Now back in his home country, Bustnes has found a protagonist at the opposite end of the political spectrum; which makes Trond Giske, the left-wing darling of the Norwegian Labor Party, all the more problematic. Giske is a charismatic, middle-aged family man who’s spent his entire career in politics, dutifully connecting with his constituents and fighting for liberal causes. Though the savvy politico with the Bernie platform is also a bit of a John McCain-style maverick – having pissed off Labor early on with his vocal anti-global, anti-EU stumping. And then there’s those longstanding whispers of inappropriate sexual behavior towards bright-eyed interns and staff members.

Alas, this doesn’t bode well for Giske when Labor starts tanking in the polls at the same time the Me Too movement washes ashore in Norway – causing a gender and generational-based rupture within the party. Sexual assault allegations against the once shining star become front page news; Giske’s downfall is a fait accompli. Or is it? Which is where Bustnes and his camera come in – specifically to film as Giske, with the unfailing support of his biracial journo wife, drives himself around the country to meet with voters and stage his hoped-for political resurrection. He’s sorry towards those who feel he’s been too, uh, “hands on,” but not sorry – as Giske insists he’s merely a scapegoat for a thoroughly out of touch, Oslo elite-centric party’s much bigger problems. That said, the young, up-and-coming women (and quite a few men) in that liberal organization beg to differ.

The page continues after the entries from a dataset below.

First-principles data

- CHfSiO6 (P1): PBEsol calculated E_g 4.7 eV
- KNbO2S (P4mm): LAK calculated E_g 2.2 eV
- ordered Ga0.5In0.5As0.5Sb0.5 (P3m1), +1.5% biaxial strain in the (0001) plane, other dimensions held: PBEsol+D3(BJ) calculated E_g 0.0 eV
- PbZrO2Se (P4/mmm): HSE06 calculated E_g 1.5 eV
- Ni3SO6 (R3), +1.5% biaxial strain in the (0001) plane: HSE06 (remark: not the ground state) calculated E_g 3.0 eV
- rock-salt NaF (Fm-3m), -2% biaxial strain in the (111) plane: PBE0@PBE calculated E_g 9.1 eV [observed: unstrained NaF (Fm-3m): band gap 11.0 eV]
- Pt3Zn3Sn2 (Pmm2), +2% uniaxial strain along [100]: r2SCAN calculated E_g 0.0 eV
- AgCuCl2 (R-3m), at 16 GPa: r2SCAN calculated E_g 0.8 eV
- ordered AlSe0.5S0.5, 2D sheet, on the lattice of Ga2SeS: HSE06 calculated E_g 2.8 eV
- WSeTe (P-6m2): HSE06@PBE calculated E_g 1.1 eV
- BaSrMnWO6 (F-43m), at 8 GPa: PBEsol calculated E_g 0.0 eV
- cubic perovskite lead metastannate, on the lattice of CaSnO3: RPBE calculated E_g 0.8 eV [observed: unstrained PbSnO3 (Fd-3m): band gap 2.8 eV (powder, UV-vis diffuse reflectance)]
- sodium orthovanadate (Na3VO4) (I-42m), at 4 GPa: AM05 calculated E_g 4.0 eV
- YAlN2 (R-3m): HSEsol calculated E_g 1.7 eV
- wurtzite CdSe (P63mc), +0.8% biaxial strain in the (11-20) plane: HSE06@PBE calculated E_g 1.4 eV [observed: unstrained CdSe (P63mc): band gap 1.8 eV (295 K)]
- ordered Cd0.25Zn0.75O (C2/m), on the lattice of MgZn3O4: PBEsol calculated E_g 0.9 eV [observed: Cd0.25Zn0.75O (alloy, P63mc): band gap 2.46 eV (film, near-band-edge luminescence)]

Computed values

At the HSE06 on r²SCAN geometries level, an O atom (bonded to 2 In and 1 Zn; to 2 In and 2 Zn without the defect; 1.45 Å from the defect) at an O vacancy holding two H (charge +2; as one H on metal and a hydroxyl; the missing O was bonded to 1 In and 3 Zn; nearest metals Zn at 1.8 Å, In at 2.0 Å, Zn at 2.4 Å, Zn at 2.4 Å and In at 3.6 Å) in In-Ga-Zn oxide (amorphous, 5:1:6 metal atomic ratio) (remark: such values missed their lab check; a learned potential made the glass; includes a lasting rearrangement of the glass) shows a quadrupole coupling C_Q of ¹⁷O of 3.00 MHz.
According to ωB97M-V//ωB97X-D3(BJ), gaseous Ru(CH3O)Cl3 (remark: a ground state's spin is unsure) has a ground-state spin multiplicity of 1.
According to TASK on r²SCAN+rVV10 geometries, polar o-phase (Pca21) ZrO₂(001) with IrAl(110) top and bottom contacts shorted together (8-cation-layer monodomain film, abrupt interfaces, CsCl-type IrAl electrodes strained to match, cubic fluorite as the polarization reference) (remark: the same calculation in HSE06 missed its lab check; sensitive to the k-mesh) has an electron barrier (interface that the polarization points away from) of 2.31 eV, an electron barrier (interface that the polarization points toward) of 2.44 eV, a hole barrier (interface that the polarization points away from) of 2.82 eV and a hole barrier (interface that the polarization points toward) of 2.69 eV.
According to r²SCAN+rVV10, the tetragonal P42/nmc phase of ZrO₂ with Y (12.5% of cation sites) and Ce (6.25% of cation sites), charge-balanced by vacancies on 3.12% of the O sublattice (zero pressure, one Zr₂₆Y₄Ce₂O₆₂ SQS) (remark: the tetragonal cell is distorted, and is tetragonal only on average) has a density of 6.045 g/cm³ and an effective polar phonon frequency of 252 cm-1.
At the r²SCAN on r²SCAN+rVV10 geometries level, a surface O atom (bonded to H, and to Sn of the adsorbate; 3.2 Å above the adsorbate-free surface's top heavy atom) beside reacted SnF4 (split into F3HOSn (with OH from the slab, on O) and F (on Al)) on hydroxyl-terminated α-Al₂O₃(0001) at a bridging OH coverage of 15.3 nm⁻² (θ = 0.73 nm⁻²) (remark: other products may be lower) shows a Bader charge of O (ground state) of -1.19 e.
According to transition-state theory on rev-vdW-DF2//r²SCAN+rVV10, the reaction butanal → C4H8O* (in which the surface's Si-N bond parts) on amorphous Si₃N₄ with surface densities of 4.3 NH₂ and 4.3 NH per nm² (1.16 nm² surface unit cell, gas-phase pressure of 10 Pa) (remark: this method missed its lab check on sticking probabilities; its edge-sharing tetrahedra may be unusually reactive; one patch of a glass that a learned potential made; the product can fall back, so it assumes a further step that takes 1 s; the slab has a lower form) has a log10 of the net rate per site in s⁻¹, ignoring competing reactions (150 °C) of -4.2, a log10 of the net rate per site in s⁻¹, ignoring competing reactions (250 °C) of -3.7, a log10 of the net rate per site in s⁻¹, ignoring competing reactions (350 °C) of -4.0 and a log10 of the net rate per site in s⁻¹, ignoring competing reactions (450 °C) of -5.4.
At the r²SCAN+rVV10 level, a Pca2_1 ZrO₂ (010) slab in vacuum (6 cation layers) (polar axis along c, in-plane lattice parameters relaxed, areas refer to the as-cut cell, clean surfaces) (remark: not checked against measurements) shows a surface energy (mean of both faces) of 2.08 J/m2, an energy relative to the bulk monoclinic (P21/c) phase of 613.8 meV per cation, an energy of the crystal that it was cut from relative to the bulk monoclinic (P21/c) phase of 34.8 meV per cation and a magnitude of the difference between its faces' vacuum levels of 0.00 eV.
According to PBEsol + Boltzmann transport with a constant mean free path, oP10-B₄Cr (r2SCAN-relaxed structure, c < a < b) (remark: the same calculation in r2SCAN missed its lab check; so anisotropic that a polycrystal's value can lie far from the mean) has an apparent carrier density from the size of the mean Hall coefficient at 295 K of 1.25 ×10²² cm⁻³ and a Hall mobility at 295 K per nm of mean free path of 1.21 cm²/(V s).
According to r²SCAN + T-matrix and Boltzmann transport, Hᵢ in cubic AsB [F4̄3m, no. 216] (BTE-RTA, T = 300 K, q = -1, n_def = 1e20 cm⁻³, carrier-phonon scattering not included) (remark: this method missed its lab check on dopants that give free carriers) has a phonon frequency (below which 50% of the heat is carried) of 3.6 THz and a phonon mean free path (below which 50% of the heat is carried) of 200 nm.
At the r²SCAN with HSE06 band edges level, Cᵢ in cubic O₃Sc₂ (growth conditions chosen to minimise the dopant's formation energy, C chemical potential 0 eV referenced to the element) (remark: a lower state may be missing; not checked against measurements) shows a formation energy with Fermi level at valence band top (charge +3) of -2.96 eV, a formation energy with Fermi level at valence band top (charge +2) of -0.82 eV, a formation energy with Fermi level at valence band top (charge +1) of 2.20 eV, a formation energy with Fermi level at valence band top (charge 0) of 5.85 eV and a formation energy with Fermi level in mid gap of 4.87 eV.
According to HSE, Vac_C-Vac_C in cubic diamond (C) (charge 0, spin 1, about C2 symmetry, nucleus: C with 3 C at 1.50 to 1.51 Å, 2.64 Å from the atom with the most spin, mean of 2 alike) (remark: the ground state is unsure; may be spin-contaminated) has a principal ¹³C hyperfine value (smallest in size) of -35.8 MHz, a principal ¹³C hyperfine value (middle in size) of -36.5 MHz, a principal ¹³C hyperfine value (largest in size) of -89.1 MHz and a core-polarization part of the isotropic ¹³C hyperfine coupling of 20.9 MHz.
According to r²SCAN-D4/SMD//B3LYP-D4, the aqueous oxidation of the Ge-H bond of GeH(GeH3)2-H (a cluster model of germanium) by H2O2 with H3O⁺ (one-step oxidation by 1 molar preassociated etchant with 3 added explicit waters) (remark: this method missed its lab check) has a Gibbs energy of the reactant complex relative to the separated reactants (25 °C) of 20.3 kJ/mol, a Gibbs energy of the transition state relative to the separated reactants (Ge-O forms, H-O forms, Ge-H breaks, O-O breaks and H transfer, 25 °C) of 71.0 kJ/mol and a Gibbs energy of the product complex relative to the separated reactants (25 °C) of -351.2 kJ/mol.
At the HSE06 on r²SCAN geometries level, an added zinc atom in amorphous SiO₂ of low density (EF = (E_VBM + E_CBM)/2) (remark: not checked against measurements; the glass is a bond-switching model; no lower charge was tried) shows a most stable charge state of 0.00 e.
According to rev-vdW-DF2, Ga substituting for one Si atom at a depth of 5.1 Å in Si-terminated PtSi(011) (axis convention b < a < c) (remark: this method missed its lab check on pure metals) has a substitution energy (Ga taken from gaseous GaH3 minus 3/2 H2, Si returned to solid Si) of -1.71 eV.
According to HSE, Vac_O-As_Si in alpha-quartz O₂Si [P3₂21, no. 154] (charge 0, spin 1/2, about C1 symmetry, nucleus: O with 2 Si at 1.62 Å, 1.62 Å from the atom with the most spin, the lower in isotropic coupling's size of 2 such) has a net p spin on the atom (in its PAW sphere) of 0.039 electrons.
According to r²SCAN, a free-standing 0.51 nm thick (10-10) film of WC [P-6m2] (4 atomic layers, unlike faces with the top one C-terminated, 300 K, current along [1-210]) (remark: not checked against measurements; magnetic here, unlike the bulk, perhaps spuriously; functionals differ widely on its moments) has a ballistic conductance per width (Fermi level shifted by -0.2 eV) of 9.69 G₀/nm, a ballistic conductance per width (Fermi level shifted by -0.1 eV) of 8.97 G₀/nm, a ballistic conductance per width (Fermi level shifted by +0.1 eV) of 8.15 G₀/nm and a ballistic conductance per width (Fermi level shifted by +0.2 eV) of 7.77 G₀/nm.
According to scalar-relativistic PBE0, an isolated neutral As–Rb atom pair (lowest-lying state found, central collision (b = 0), energy in the centre-of-mass frame) (remark: not checked against measurements) has a distance of closest approach (at 1000 eV) of 0.615 Å and a distance of closest approach (at 3000 eV) of 0.4304 Å.
At the r²SCAN level, an In atom (with a share of the trapped electrons; neighbours O at 2.08, 2.12, 2.25 and 2.31 Å; nearest metal In at 2.93 Å; 2.76 Å from the defect) at interstitial H (charge -1; as a hydroxyl; nearest metals Zn at 2.4 Å, Ga at 2.5 Å, Ga at 2.6 Å, In at 2.8 Å and Ga at 2.8 Å) in In-Ga-Zn oxide (amorphous, 2:1:2 metal atomic ratio) (remark: not checked against measurements; a learned potential made the glass; the structure isn't a minimum in HSE06; it may ionize in a larger cell; metals trap two of the electrons, and in HSE06 such forms are almost never as stable as charge +1; includes a lasting rearrangement of the glass; without the cell's charged background, about 0.2 eV higher per unit of positive charge; with the core hole its sign may differ) shows an initial-state In 1s binding-energy shift (relative to its element's mean in the defect-free film) of 0.17 eV and an initial-state In 1s binding-energy shift (relative to the same atom without the defect) of 0.20 eV.
At the PBE0-D3(BJ)/SMD//B3LYP-D4 with no outer waters level, the aqueous conversion of [MoO3(H2SiO4)]²⁻ (tetrahedral, singlet, ligand bound by 1 O, protonated at O ×2) to [MoO3(H3SiO4)(OH)]²⁻ (trigonal bipyramidal, singlet, ligand bound by 1 O, protonated at O ×3) (balanced by liquid water; ligand, in any protonation state: silicate) (remark: not checked against measurements) shows a standard Gibbs energy change at 25 °C of 12.9 kJ/mol.
According to r²SCAN-D4//ωB97X-D3(BJ), gaseous ZrF2(NMe2)2 (name: bis(dimethylamido)difluorozirconium) (remark: not checked against measurements) has a vertical ionization energy of 7.98 eV and an adiabatic ionization energy of 7.30 eV.
According to RPBE//r²SCAN+rVV10, the etch step (*O)(*Si)(*SiCl)SiCl + HCl(g) → (*O)(*SiCl)SiCl2 + *SiH (HCl breaking the Si-Si back bond; O inserted in one of its back bonds) on (2×1)-reconstructed Si(100) surface with each dimer atom capped by a single Cl (in-plane cell area of 1.18 nm²) (remark: not checked against measurements) has an adsorption energy before reaction (negative if bound) of 0.06 eV and a reaction energy (from the separated reactants to the product) of 0.24 eV.
At the r²SCAN level, As on Si's site next to interstitial O in 4H-SiC [P63mc] (in its lowest form at each charge) (remark: not checked against measurements) shows a lowest principal value of the elastic dipole (positive if it expands the crystal) (charge -1, Fermi level at the valence band top) of 13.9 eV, a middle principal value of the elastic dipole (positive if it expands the crystal) (charge -1, Fermi level at the valence band top) of 15.2 eV and a highest principal value of the elastic dipole (positive if it expands the crystal) (charge -1, Fermi level at the valence band top) of 21.6 eV.
According to PBEsol on r²SCAN+rVV10 geometries, Mg in place of Ga paired with Hf in place of Ga at the 180° domain wall on (10-10) in wurtzite GaN (the zigzag inversion boundary IDB*, charge 0, defect at (0.333, 0.667, 0) and (-0.333, 0.333, -0.5) of the non-polar parent's cell, one defect per 99 Å² of wall, wall moving held flat) (remark: not checked against measurements) has a highest overall climb for the wall to pass the defect (easier direction) of 3.409 eV, a highest overall climb for the wall to pass the defect (harder direction) of 3.448 eV and a barrier for the same area of wall without the defect of 3.305 eV.
According to RPBE//r²SCAN+rVV10, the etch step CCl4(g) → CCl3 (on 1 Ru) + Cl (on 1 Ru), where the CCl3 is held only through its Cl, with no bond from its C to the surface (CCl4 breaking its C-Cl bond) on (110)-oriented RuAl with a clean surface (cell area 1.00 nm²) (remark: not checked against measurements; its electronic state is in doubt; r2SCAN+rVV10's magnetism here may be an artefact) has an activation barrier (from the adsorbed state) of 0.09 eV, a transition-state energy (relative to the separated reactants) of -0.10 eV and an overall barrier (largest rise from any state to a later one) of 0.10 eV.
Calculated properties

Within DD-PBE0 on HSE06 geometries, W$_{Hf}$ in m-HfO$_{2}$ (charge -2, spin 1, about C1 symmetry, nucleus: Hf with 7 O at 2.04 to 2.32 Å, 2.87 Å from the atom with the most spin) (remark: hardly checked against measurements for such a metal; this charge is never the stable one; the isotropic part lacks core polarization) is found to have an isotropic hyperfine coupling constant of ¹⁷⁷Hf of -18.3 MHz and an axial part (A∥ − A$_{iso}$)/2 of the ¹⁷⁷Hf hyperfine tensor of -1.08 MHz.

And only adding to the drama is Bustnes himself, as the filmmaker is actually tagging along at the behest of the extremely optics-aware Giske. Which causes the veteran director to struggle with his own role in this high stakes game – the name of which he’s never entirely sure.

The Treasures of Crimea, Oeke Hoogendijk, Netherlands

And for those Netherlands-based attendees of IDFA an even closer to home drama played out back in 2014, when the University of Amsterdam’s archaeological museum, the Allard Pierson, found itself unwittingly caught in the middle of a geopolitical cultural dispute, the stakes of which could not have been higher. With The Treasures of Crimea Dutch IDFA vet Hoogendijk – who world-premiered The New Rijksmuseum at the fest also in 2014, and whose other 2021 doc Housewitz was selected for this year’s Envision Competition – follows one heck of a made-for-Hollywood saga.

It all started routinely enough. Just as the Allard Pierson was innocently wrapping up its grand exhibition of Crimean artworks loaned from their source, Russia up and decided to annex the region. Which meant that the Netherlands-based museum, having borrowed artworks from Ukraine, was now suddenly being asked to effectively return them to Russia. And also to Ukraine – as a Kiev museum was likewise insisting on rightful ownership.

Fortunately, Hoogendijk was able to nab intimate access to the showdown’s three key players – the conflicted male director of the Allard Pierson, and the two women forcing him to choose between them. There’s the scrappy Crimean archaeologist and museum director who’d convinced all her colleagues in the region to loan out items for the “Crimea – Gold and Treasures of the Black Sea” exhibit in the first place. But there’s also the more bureaucratic, by the book museum official in Kiev who stresses that it’s simply unconscionable for irreplaceable Ukrainian artworks to be sent home into Russian hands. And by injecting this human element into the bigger picture, which includes long and winding battles in dry Dutch courts, Hoogendijk is able to make her own laudable, though lamentable, case: The political is also personal, and all sides (including the public) bound to lose.